--- QUOTED PASSAGE Enclosed Below ---

It took me two days to ride from San Miguel to the town of San Luis Obispo, and I thoroughly enjoyed the adventure each day. Heading south from San Miguel early on Monday morning, I had another song-inspiring morning pedaling slowly along N. River Road, which parallels the Salinas River to the east. Fields of hay are a common site, cut at this time of the year and drying in the sun. Whenever I come across one of these enormous oak trees I’m amazed, and can’t resist taking yet another photo of these majestic denizens of Monterey and San Luis Obispo Counties.

The next town I come to is Paso Robles, which has a nice bike and pedestrian trail called the River Walk running along the Salinas River (the latter being 170 miles long!) Continuing south I ride through the picturesque town of Templeton on their Main Street which has some lovely old homes like this one:

and some surprises, like this huge granary, a seeming relic of the past but still in operation.

In Templeton I was confronted, as I sometimes am, with finding a way to avoid riding my bike on 101. Thanks to Butch Briery’s guide to walking the Camino Real, and Google Maps, I was able to find a way which required fording Paso Robles Creek. It was a warm day, and pushing my bike through the ankle deep water was refreshing. Getting it up the sandy bank on the other side was a challenge, but a fun one. It took me back to my childhood days when I rode horses with my good friends Caralee Clark, Diane Dittman and others in the hills above Los Gatos, and on the Monterey Peninsula with Lisa Selle, Gayle Yohman, and Marta Fries, to name a few.

Indeed my bicycle, which I have yet to name, is not unlike a horse in some ways. I have reflected at times that while the cars and trucks that pass me are run by engines with hundreds of horse power, I am running on 1/10 of one horse power–my own, aided by the technology of the bicycle of course, which is a huge help. Those who walk the Camino are the true pilgrims. Perhaps I shall  return to walking at some point.

--- End of Enclosed QUOTED PASSAGE ---

EXERCISE |
Use the bicycle travel account above to answer these questions.
(a) Which river does N. River Road parallel?
(b) What is the name of the bike and pedestrian trail in Paso Robles?
(c) Which creek did the rider have to ford to avoid riding on 101?

--- ENTRIES SHOWN Enclosed Below ---

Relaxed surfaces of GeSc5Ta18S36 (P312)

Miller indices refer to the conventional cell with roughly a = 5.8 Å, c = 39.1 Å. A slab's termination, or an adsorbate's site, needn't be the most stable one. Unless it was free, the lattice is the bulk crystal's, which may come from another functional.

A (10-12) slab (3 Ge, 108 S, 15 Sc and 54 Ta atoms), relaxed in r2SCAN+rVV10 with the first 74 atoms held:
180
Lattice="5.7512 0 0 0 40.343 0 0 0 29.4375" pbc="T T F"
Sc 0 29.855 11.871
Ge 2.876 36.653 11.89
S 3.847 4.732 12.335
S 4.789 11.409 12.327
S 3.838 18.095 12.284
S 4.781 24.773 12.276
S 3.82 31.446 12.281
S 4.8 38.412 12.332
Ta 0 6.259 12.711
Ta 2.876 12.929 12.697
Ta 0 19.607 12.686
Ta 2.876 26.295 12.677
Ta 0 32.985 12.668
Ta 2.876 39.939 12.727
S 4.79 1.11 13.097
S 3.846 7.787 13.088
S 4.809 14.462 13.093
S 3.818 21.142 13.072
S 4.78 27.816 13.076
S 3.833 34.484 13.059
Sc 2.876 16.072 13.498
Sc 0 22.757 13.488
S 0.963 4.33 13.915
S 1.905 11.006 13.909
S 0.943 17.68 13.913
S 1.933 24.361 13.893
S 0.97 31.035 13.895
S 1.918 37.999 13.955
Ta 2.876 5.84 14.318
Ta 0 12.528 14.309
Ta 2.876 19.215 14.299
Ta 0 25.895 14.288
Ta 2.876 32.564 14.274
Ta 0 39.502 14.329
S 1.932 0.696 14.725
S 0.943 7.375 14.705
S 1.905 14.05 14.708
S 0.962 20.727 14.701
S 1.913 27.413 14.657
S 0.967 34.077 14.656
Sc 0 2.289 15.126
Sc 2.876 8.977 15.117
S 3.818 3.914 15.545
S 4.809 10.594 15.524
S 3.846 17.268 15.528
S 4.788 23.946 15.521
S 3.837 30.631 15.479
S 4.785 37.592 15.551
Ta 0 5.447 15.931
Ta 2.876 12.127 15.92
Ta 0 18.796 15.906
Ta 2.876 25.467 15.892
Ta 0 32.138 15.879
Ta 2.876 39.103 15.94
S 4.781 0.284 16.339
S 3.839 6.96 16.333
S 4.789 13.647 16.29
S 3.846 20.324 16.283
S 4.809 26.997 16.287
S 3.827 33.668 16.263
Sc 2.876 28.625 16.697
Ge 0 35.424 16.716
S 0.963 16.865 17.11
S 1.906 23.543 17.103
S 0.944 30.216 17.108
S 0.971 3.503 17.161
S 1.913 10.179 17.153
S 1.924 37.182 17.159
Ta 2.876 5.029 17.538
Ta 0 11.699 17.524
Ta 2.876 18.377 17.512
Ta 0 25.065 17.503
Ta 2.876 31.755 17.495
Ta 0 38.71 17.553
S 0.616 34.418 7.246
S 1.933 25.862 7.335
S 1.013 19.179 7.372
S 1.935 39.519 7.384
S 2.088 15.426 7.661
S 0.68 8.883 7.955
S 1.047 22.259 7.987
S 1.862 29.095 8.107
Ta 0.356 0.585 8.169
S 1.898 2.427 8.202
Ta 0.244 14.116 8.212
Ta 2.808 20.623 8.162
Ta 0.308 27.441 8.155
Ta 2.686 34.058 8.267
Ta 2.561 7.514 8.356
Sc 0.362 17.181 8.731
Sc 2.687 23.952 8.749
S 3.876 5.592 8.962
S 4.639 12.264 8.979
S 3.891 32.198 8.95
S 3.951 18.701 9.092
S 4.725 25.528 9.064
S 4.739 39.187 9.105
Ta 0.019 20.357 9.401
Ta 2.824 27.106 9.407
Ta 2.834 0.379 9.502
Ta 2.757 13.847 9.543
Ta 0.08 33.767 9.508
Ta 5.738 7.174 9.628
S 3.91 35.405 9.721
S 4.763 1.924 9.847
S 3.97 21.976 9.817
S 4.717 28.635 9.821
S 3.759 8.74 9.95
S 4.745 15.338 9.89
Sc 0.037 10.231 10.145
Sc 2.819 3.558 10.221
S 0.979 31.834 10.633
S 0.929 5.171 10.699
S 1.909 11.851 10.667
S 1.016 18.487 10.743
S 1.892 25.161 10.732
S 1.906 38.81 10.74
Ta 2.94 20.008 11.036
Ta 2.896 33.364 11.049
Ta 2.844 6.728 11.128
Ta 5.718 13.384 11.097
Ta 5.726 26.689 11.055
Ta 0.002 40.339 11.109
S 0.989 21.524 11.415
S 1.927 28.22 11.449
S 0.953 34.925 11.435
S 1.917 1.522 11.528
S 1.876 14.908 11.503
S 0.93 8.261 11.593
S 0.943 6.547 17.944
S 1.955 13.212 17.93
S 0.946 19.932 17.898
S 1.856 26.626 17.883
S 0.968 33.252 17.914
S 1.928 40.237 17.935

--- End of Enclosed ENTRIES SHOWN ---

SOLUTION FOR THIS EXERCISE |
(a) N. River Road parallels the Salinas River.
(b) The trail is called the River Walk.
(c) The rider had to ford Paso Robles Creek.